| Task goal |
Filter the records below and copy every line containing the word "otherwise".

Start of Recorded information

First-principles data

| Crystal | System | Method | Remark | Transition level (+/−) below Ec [eV] |
|---|---|---|---|---|
| substitutional F on the O site in amorphous In-Ga-O (In:Ga = 1:2) | mean over sites | HISS | a learned potential made the glass; not checked against measurements; some sites trap no further electrons; some of its traps are shallow in r2SCAN, and may ionise in a larger cell | -0.23 |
compound  symmetry  system  functional  remark  result
the reaction Ru(Me-amd)2(CO)* → Ru(Me-amd)(CO)* + Me-amd* on Ru(10-15)  -  Me-amd: N,N'-dimethylacetamidinate  rev-vdW-DF2  this method puts whole depositions too far uphill  reaction energy (each species adsorbed separately) -0.66 eV
a free-standing (010) film of 6 cation layers cut from polar orthorhombic (Pca21) HfO2  -  polar axis c, with 1 NH3 taken up on each face per 26 Å² cell  r²SCAN+rVV10  not checked against measurements  surface energy (mean of both faces, relative to the crystal and free NH3 at 0 K) 1.3 J/m2; energy relative to the bulk monoclinic (P21/c) phase and free NH3 at 0 K 410.9 meV per cation; energy of the crystal that it was cut from relative to the bulk monoclinic (P21/c) phase 44.8 meV per cation; energy change from the bare film (per NH3 taken up, negative if favorable) -1.631 eV
amorphous mixed oxide of indium, gallium and zinc in the atomic proportions 5:1:3  -  In atom (bonded to 5 O; 2.44 Å from the defect) at interstitial H (charge -1; as a hydroxyl; nearest metals In at 2.4 Å, In at 2.6 Å, In at 2.6 Å, Ga at 2.7 Å and In at 3.0 Å)  r2SCAN  not checked against measurements; a learned potential made the glass; the structure isn't a minimum in HSE06; it may ionize in a larger cell; metals trap two of the electrons, and in HSE06 such forms are almost never as stable as charge +1; without the cell's charged background, about 0.2 eV higher per unit of positive charge; with the core hole its sign may differ  initial-state In 1s binding-energy shift (relative to its element's mean in the defect-free film) -0.07 eV; initial-state In 1s binding-energy shift (relative to the same atom without the defect) 0.25 eV
gas-phase reaction BH2(OEt) → BH2(OH) + C2H4  -  -  CCSD(T)//PBE0-D3(BJ)  not checked against measurements  activation enthalpy at 298 K (one step) 270.8 kJ/mol
hydroxylated (0001) surface of α-Al₂O₃ with a bridging OH density of 15.3 nm⁻²  -  C atom (bonded to 3 H and Al; one of 3 alike) of intact adsorbed AlMe3, adsorbate coverage of 0.73 per nm²  r²SCAN ΔSCF on r²SCAN+rVV10 geometries  its lab check passed, but had no case like this  core-level C 1s binding energy (from the vacuum level of the adsorbate-free surface, calibrated to one measured line) 287.64 eV
Mo(110) surface reaction step N(CH₃)₂(s) + NH₃(s) → HN(CH₃)₂(s) + NH₂(s), with (s) denoting an adsorbed surface species  -  -  harmonic transition-state theory on RPBE//rev-vdW-DF2  -  log10 of the forward rate constant in s⁻¹ (200 °C, per site at unit coverages) 5.7; log10 of the forward rate constant in s⁻¹ (300 °C, per site at unit coverages) 6.8; log10 of the forward rate constant in s⁻¹ (400 °C, per site at unit coverages) 7.7; log10 of the backward rate constant in s⁻¹ (300 °C, per site at unit coverages) 6.3
model structure 2 for Si₃N₄ capped with SiO₂  -  N dangling bond (backed by two Si) (charge 0; spin moment 1 μB; 1.2 Å into the amorphous Si3N4 from the interface; nearest its centre are N at 0.0 Å, Si at 1.7 Å and Si at 1.8 Å) in a stack  PBEsol on HSE06 geometries  atoms' shifts narrowly missed their lab check; one small model of the interface  initial-state N 1s binding-energy shift caused by the defect (one atom 3.2 Å from the defect's centre) 0.06 eV; initial-state O 1s binding-energy shift caused by the defect (one atom 3.4 Å from the defect's centre) -0.19 eV; initial-state N 1s binding-energy shift caused by the defect (one atom 3.7 Å from the defect's centre) -0.20 eV; initial-state Si 2p binding-energy shift caused by the defect (one atom 3.8 Å from the defect's centre) -0.13 eV; initial-state O 1s binding-energy shift caused by the defect (one atom 3.9 Å from the defect's centre) -0.12 eV; initial-state Si 2p binding-energy shift caused by the defect (one atom 4.1 Å from the defect's centre) 0.07 eV
beta-Ga₂O₃  -  V_Ga–In_Ga center, minimum-energy configuration at every charge state  r2SCAN  not checked against measurements  relaxation volume (charge -2, Fermi level at the valence band top) 8.2 Å³; relaxation volume (charge -2, Fermi level at the conduction band bottom) -6.2 Å³
Lu₅Ir₂  C2/c  relaxed using the r2SCAN functional, b the shortest axis and a the longest  PBEsol + Boltzmann transport with a constant mean free path  the same calculation in r2SCAN missed its lab check  apparent carrier density from the size of the mean Hall coefficient at 295 K 1.26 ×10²² cm⁻³; Hall mobility at 295 K per nm of mean free path 1.72 cm²/(V s)
amorphous hydrogenated carbon (a-C:H) containing 36 at.% hydrogen (C₉₆H₅₄ model)  -  one NO molecule  transition-state theory on r²SCAN on r²SCAN+rVV10 geometries  not checked against measurements; the glass is a bond-switching model; the search can miss sites where the gas takes an electron or reacts; uncertain by an order of magnitude or more; a real film may be far more permeable; in some cells a lower path may be missing, or the barrier is only a lower bound for its path, or the gas reacts beyond the saddle  log10 of the permeability in mol/(m s Pa) (dilute gas, 200 °C, median over 5 cells) -32.0; log10 of the permeability in mol/(m s Pa) (dilute gas, 400 °C, median over 5 cells) -27.1
Si  -  Cᵢ–Zn_Si center, charge -1, spin 1/2, about C2v symmetry, nucleus: Si with 4 Si at 2.33 to 2.36 Å, 3.19 Å from the atom with the most spin, mean of 4 alike  HSE06  a lower, rearranged state exists  net spin on the atom (in its Voronoi cell) 0.030 electrons; net s spin on the atom (in its PAW sphere) 0.004 electrons; net p spin on the atom (in its PAW sphere) 0.009 electrons; net d spin on the atom (in its PAW sphere) 0.001 electrons
a-Ta₂O₅ with a surface OH coverage of 4.7 per nm²  -  reaction O-[C5H13O2Si]* + HfCl4 → O-HfCl3* + [C5H13O2Si]Cl at a full inhibitor layer of trimethoxy(propyl)silane (bound by Si(nPr)(OMe)3 + H* → SiC5H13O2* + CH4O; 1.6 per nm²), 1.27 nm² slab cell, gas phase at 10 Pa  transition-state theory on r²SCAN+rVV10  not checked against measurements; one patch of a glass that a learned potential made; the slab has a lower form; with estimated vibrations  log10 of the net rate per site in s⁻¹, ignoring competing reactions (150 °C) -9.1; log10 of the net rate per site in s⁻¹, ignoring competing reactions (250 °C) -4.9; log10 of the net rate per site in s⁻¹, ignoring competing reactions (350 °C) -3.3
gas-phase dissociative electron attachment e⁻ + nHexNH2 → CH3CH2CH2CH2CH2CHNH2⁻ + H  -  parent molecule: hexylamine  B2GP-PLYP-D3(BJ)//ωB97X-D3(BJ)  not checked against measurements  thermochemical threshold energy at 0 K 4.14 eV
activated complex for hydrogen diffusion into the (100) face of palladium  -  between the most stable adsorbed and absorbed (≤ 2.15 Å deep) states of H, at 1.6 atoms/nm²  rev-vdW-DF2  -  height of H above the clean surface's top atoms -0.54 Å; distance from H to the nearest Pd 1.72 Å; Bader charge of H -0.04 e
clean RuAl(110) slab  -  C atom (in C5CrO5; bonded to O and Cr; one of 2 alike) of reacted Cr(CO)6 (split into C5CrO5 (on Al and Ru) and CO (on Al and Ru)), adsorbate coverage of 1.00 per nm²  RPBE ΔSCF on r²SCAN+rVV10 geometries  its lab check passed, but had no case like this; other products may be lower  core-level C 1s binding energy (from the Fermi level, calibrated to one measured line) 285.45 eV
aqueous species Cu(C₄H₃O₆)(H₂O)₃⁻  -  square pyramidal, doublet, ligand bound by 1 alcohol O and 1 carboxyl O, protonated at alcohol O; ligand, in any protonation state: L-tartrate  B3LYP-D4/C-PCM with no outer waters  -  bond length from Cu to the ligand's alcohol O 1.898 Å; bond length from Cu to the ligand's carboxyl O 2.011 Å; shortest bond length from Cu to water 2.040 Å; longest bond length from Cu to water 2.284 Å
interstitial nitrogen impurity at the Σ5 (310)[001] symmetric tilt grain boundary of CsCl-type NiAl  -  A = 0.78 nm² per solute  PBEsol  not checked against measurements  Rice-Wang change in the work of separation per solute atom (negative if embrittling) (solute left where the cleavage finds it) -0.37 eV
TiN  Fm3̄m  free-standing [111] nanowire (d = 0.79 nm), longitudinal transport at 300 K, one 38-atom Ti₁₉N₁₉ unit per period  RPBE on rescaled r²SCAN geometries  not checked against measurements; very sensitive to the Fermi level; the k-mesh may miscount a channel  ballistic conductance (Fermi level shifted by -0.2 eV) 1.83 G₀; ballistic conductance (Fermi level shifted by -0.1 eV) 1.36 G₀; ballistic conductance (Fermi level shifted by +0.1 eV) 2.12 G₀; ballistic conductance (Fermi level shifted by +0.2 eV) 2.00 G₀
reaction HMe-amd* → Me-amd* + H* on Ni/Si-terminated NiSi(111)  -  HMe-amd: N,N'-dimethylacetamidine, Me-amd: N,N'-dimethylacetamidinate  rev-vdW-DF2  -  N-H distance in the transition state (breaking bond) 1.49 Å; magnitude of the transition state's imaginary frequency (rigid slab) 1146 cm-1; net Bader charge on the adsorbate in the transition state -1.77 e; zero-point correction to the forward barrier -0.22 eV
gas-phase dissociative ionization e⁻ + HfCl(NMe2)3 → HfCl(NMe2)2 + NMe2⁺ + 2 e⁻  -  -  r²SCAN-D4//ωB97X-D3(BJ)  not checked against measurements; a ground state's spin is unsure; the ion is taken intact, though it has a lower isomer  thermochemical threshold energy at 0 K 12.57 eV
GaN  -  P_N defect, charge state 0, C_3v symmetry  HSE06 at r²SCAN's lattice  -  mean distance from P to 4 Ga neighbours (for the defect's P) 2.204 Å
a-TiO₂ with a surface OH coverage of 4.1 per nm²  -  reaction O-H* + Hf(MeCp)2Me(OMe) → O-Hf(MeCp)2Me* + MeOH (Hf(MeCp)2Me(OMe) = methoxo(methyl)bis(methylcyclopentadienyl)hafnium), 1.46 nm² slab cell, gas phase at 10 Pa  transition-state theory on rev-vdW-DF2//r²SCAN+rVV10  this method missed its lab check on sticking probabilities; one patch of a glass that a learned potential made; with estimated vibrations  Arrhenius activation energy of the reaction from the adsorbed state (250 °C) 0.33 eV; log10 of the rate constant of the reaction from the adsorbed state in s⁻¹ (250 °C) 11.3; log10 of the reverse rate constant in s⁻¹ (250 °C) 9.9; log10 of the reaction probability per collision (250 °C) -0.1
a single Co adatom on Cu(100)  -  -  r²SCAN+rVV10  -  distance to the nearest Cu atom (at its lowest site) 2.40 Å; height above the clean surface's outermost atom (at its lowest site) 1.59 Å; Bader charge (at its lowest site) 0.15 e; magnitude of its Hirshfeld spin moment (at its lowest site) 2.11 μB
the gas-phase dissociation SnF2(OH)⁻ → SnF2⁻ + OH  -  -  ωB97M-V//ωB97X-D3(BJ)  not checked against measurements  dissociation energy at 0 K 4.25 eV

First-principles data

formula & space group & method & remark & E − E(P6222) [meV atom⁻¹] \\
\hline
Mg$_2$Ni & #225 & revTPSS & doubtful: it includes the strain energy of another functional's geometry & 280.2 \\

Simulation summary

bismuthinite (bismuth sulfide) was studied in RPBE, where its hole mass (harmonic mean over directions) equals 1.421 m_e.
Within PBE0, PbGeSSe (Pm) (+1.2% biaxial strain in the (001) plane) is found to have a calculated band gap of 1.9 eV.
Within PBEsol, Si₇C (P4̄3m) is found to have a bulk modulus of 110 GPa.
lead zirconate (PbZrO₃) (I4/m) (constrained to the PbTiO₃ lattice) was studied in PBE, where its electron effective mass equals 0.34 electron masses.
magnesium zinc oxide (MgZn₃O₄) (Cm) was studied in MACE-MPA-0 (machine-learned potential), where its lowest optical phonon at the zone centre (negative if imaginary) equals 100.2 cm⁻¹.
Measurements on SbSI (Pnma) find a volume of 29.49 Å³/atom (diffraction). SbSI (Pnma) was studied in LDA, where its volume equals 27 Å³ per atom.
CaPbZr2O6 (Pmm2) was studied in MACE-MPA-0 (machine-learned potential) (remark: without LO-TO splitting), where its highest zone-center phonon equals 713 cm⁻¹.
Within PBEsol, barium niobium antimonide (BaNbSb₂) (I4/mmm) is found to have a volume of 29 Å³ per atom.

Sc2Ta2Al3 (P6/mmm), biaxial ε∥ = -1%, (0001) plane by LDA => average DOS within approximately ±0.2 eV of the Fermi level 0.590 states/eV per atom
ZrTaB2 (P4/mmm), in the unit cell of ZrTaC2 by r2SCAN+rVV10 => average DOS within approximately ±0.2 eV of the Fermi level 0.273 states/eV per atom, average Fermi velocity 8.703 10⁵ m/s
TiZnGa2 (P4/mmm), [001] axis strained uniaxially by +0.5% by LDA => average DOS within approximately ±0.2 eV of the Fermi level 0.308 states/eV per atom, average Fermi velocity 6.312 10⁵ m/s
Sr2TiFeO6 (Fm-3m) by AM05 => average DOS within approximately ±0.2 eV of the Fermi level 0.324 states/eV per atom, electron spin polarization in an energy window around EF -98.26 %, maximum site-projected spin moment 1.640 Bohr magnetons
Ta4NbN5 (Amm2) by PBEsol => average DOS within approximately ±0.2 eV of the Fermi level 0.045 states/eV per atom
RhPd (P4/mmm), -3.6% uniaxial strain along [110] by LDA => average DOS within approximately ±0.2 eV of the Fermi level 1.817 states/eV per atom, average Fermi velocity 3.456 10⁵ m/s
NbSiC2 (P3m1), biaxially strained by +2.4% in the (11-20) plane, cell otherwise fixed by PBE => average DOS within approximately ±0.2 eV of the Fermi level 0.264 states/eV per atom, E_strained − E_unstrained 20.23 meV/atom, mean biaxial stress (tension positive) 10.41 GPa
OsTcO6 (P4/mmm), at p = 16 GPa by r2SCAN => average DOS within approximately ±0.2 eV of the Fermi level 0.260 states/eV per atom
Zr3SSe4Te (P3m1) by PBE+D3(BJ) => average DOS within approximately ±0.2 eV of the Fermi level 0.166 states/eV per atom
TiSSe, sheet, +2% biaxial strain in its plane by LDA => average DOS within approximately ±0.2 eV of the Fermi level 0.235 states/eV per atom, E_strained − E_unstrained 5.706 meV/atom, average in-plane stress σ2D (+ tensile, − compressive) 1.505 N/m
RhAg2Cu2Al5 (Cm), [001], [010] shear strain component = +1.5% by PBE => average DOS within approximately ±0.2 eV of the Fermi level 0.262 states/eV per atom, E_strained − E_unstrained 0.520 meV/atom, τ_shear 0.699 GPa
LiAl2 (Fm-3m) by r2SCAN => average DOS within approximately ±0.2 eV of the Fermi level 0.344 states/eV per atom, average Fermi velocity 11.72 10⁵ m/s
LaPd2Al3 (P6/mmm) by PBE => average DOS within approximately ±0.2 eV of the Fermi level 0.473 states/eV per atom
NiPb3P4 (I-42m) by LDA => average DOS within approximately ±0.2 eV of the Fermi level 0.182 states/eV per atom
PtNiSi2 (Pmc21), biaxial ε∥ = +3%, (100) plane by r2SCAN => average DOS within approximately ±0.2 eV of the Fermi level 0.275 states/eV per atom
dinickel germanide (P63/mmc), [0001] axis strained uniaxially by +2% by PBEsol => average DOS within approximately ±0.2 eV of the Fermi level 0.614 states/eV per atom, E_strained − E_unstrained 3.475 meV/atom, tension-positive uniaxial stress 4.878 GPa
AuLi (P63/mmc) by r2SCAN => average DOS within approximately ±0.2 eV of the Fermi level 0.241 states/eV per atom, average Fermi velocity 8.031 10⁵ m/s
Cu4InBi (P-6m2) by SCAN => average DOS within approximately ±0.2 eV of the Fermi level 0.302 states/eV per atom
NaTiNI (R3m) by PBE => average DOS within approximately ±0.2 eV of the Fermi level 0.392 states/eV per atom, average Fermi velocity 1.874 10⁵ m/s, electron spin polarization in an energy window around EF 29.47 %, maximum site-projected spin moment 0.760 Bohr magnetons
vulcanite CuTe (Pmmn) by r2SCAN+D3(BJ) => average DOS within approximately ±0.2 eV of the Fermi level 0.326 states/eV per atom, average Fermi velocity 7.641 10⁵ m/s, shear modulus (VRH average) 17.21 GPa, E_VRH 43.90 GPa, Poisson's ratio νH in the Hill approximation 0.275
eta-AuSn4 (Ccce), biaxially strained by +1% in the (001) plane, cell otherwise fixed by revTPSS => average DOS within approximately ±0.2 eV of the Fermi level 0.458 states/eV per atom, E_strained − E_unstrained 2.172 meV/atom, mean biaxial stress (tension positive) 1.396 GPa
Cr3Si-type Nb3Rh, biaxial ε∥ = +0.8%, (001) plane by PBEsol => average DOS within approximately ±0.2 eV of the Fermi level 0.771 states/eV per atom, E_strained − E_unstrained 2.448 meV/atom, mean biaxial stress (tension positive) 3.584 GPa
Cu2AgSn (Fm-3m), +1.5% biaxial strain in the (001) plane by PBEsol => average DOS within approximately ±0.2 eV of the Fermi level 0.218 states/eV per atom, average Fermi velocity 12.11 10⁵ m/s, E_strained − E_unstrained 0.911 meV/atom, mean biaxial stress (tension positive) 0.221 GPa
W2MoN3 (P-6m2) by PBE => average DOS within approximately ±0.2 eV of the Fermi level 0.556 states/eV per atom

End of Recorded information

| Solved problem |
NbSiC2 (P3m1), biaxially strained by +2.4% in the (11-20) plane, cell otherwise fixed by PBE => average DOS within approximately ±0.2 eV of the Fermi level 0.264 states/eV per atom, E_strained − E_unstrained 20.23 meV/atom, mean biaxial stress (tension positive) 10.41 GPa
eta-AuSn4 (Ccce), biaxially strained by +1% in the (001) plane, cell otherwise fixed by revTPSS => average DOS within approximately ±0.2 eV of the Fermi level 0.458 states/eV per atom, E_strained − E_unstrained 2.172 meV/atom, mean biaxial stress (tension positive) 1.396 GPa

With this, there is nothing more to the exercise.